**TEXT UNDER STUDY**
MUMBAI - When Harpreet Singh left Mumbai in 1994 to study chemical engineering at the University of Tennessee, Knoxville, he realized the dream of millions of Indians. From childhood, Harpreet wanted to go to America, so he built a little book of addresses, earned a scholarship, and is now one of more than 2 million Indians living in the United States.

In the 10 years since he arrived in the US, Harpreet abandoned chemicals and became a successful software engineer in Lexington, Tennessee. He married a college mate, Sudha Chidambaram, a relative of Indian Finance Minister Palaniappan Chidambaram, has a two-year-old daughter, Kanika, and as yet has no plans to return to India.

Harpreet's younger brother Navjot, who has joined him, is a software engineer in Washington, DC. Their father, Chanchal Singh Chopra, and mother, Harvinder, manage the family real-estate properties back in Mumbai.

But a generation of such Indians share a transcontinental family life under clouds of market forces, such as the bitter outsourcing debate. Elderly parents live in India, rather than struggle to adjust to American culture. Meanwhile, the children do not wish to resettle in India. They are divided by distance and a diverging destiny, but technology helps bridge the emotional gap.

**BRIEF**
According to the text under study, which subject did Harpreet Singh leave Mumbai to study in 1994?

**DATA SHOWN**
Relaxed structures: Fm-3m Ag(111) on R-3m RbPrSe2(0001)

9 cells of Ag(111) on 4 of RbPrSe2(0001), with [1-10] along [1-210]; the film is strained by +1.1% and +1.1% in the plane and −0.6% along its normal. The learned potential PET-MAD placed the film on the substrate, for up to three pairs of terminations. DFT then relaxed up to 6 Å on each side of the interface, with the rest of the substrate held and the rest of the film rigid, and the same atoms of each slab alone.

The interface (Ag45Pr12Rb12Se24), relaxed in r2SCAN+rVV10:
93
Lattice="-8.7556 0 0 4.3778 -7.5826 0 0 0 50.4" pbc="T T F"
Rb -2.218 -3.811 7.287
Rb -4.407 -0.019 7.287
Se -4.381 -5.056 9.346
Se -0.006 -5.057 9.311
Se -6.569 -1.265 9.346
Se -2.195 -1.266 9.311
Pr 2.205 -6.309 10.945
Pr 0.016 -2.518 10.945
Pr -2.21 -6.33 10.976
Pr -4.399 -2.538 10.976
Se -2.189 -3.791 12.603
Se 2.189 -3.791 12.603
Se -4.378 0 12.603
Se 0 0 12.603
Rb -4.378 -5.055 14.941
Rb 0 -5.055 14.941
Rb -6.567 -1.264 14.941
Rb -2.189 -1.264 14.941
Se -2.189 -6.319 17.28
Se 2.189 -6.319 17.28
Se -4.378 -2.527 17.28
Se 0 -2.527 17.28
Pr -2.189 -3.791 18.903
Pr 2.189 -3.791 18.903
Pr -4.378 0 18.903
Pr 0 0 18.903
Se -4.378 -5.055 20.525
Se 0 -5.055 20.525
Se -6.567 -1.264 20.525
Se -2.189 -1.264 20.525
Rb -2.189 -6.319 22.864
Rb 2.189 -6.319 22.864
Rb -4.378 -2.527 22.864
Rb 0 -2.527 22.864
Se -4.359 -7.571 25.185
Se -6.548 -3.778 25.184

**YOUR SOLUTION**
Chemical engineering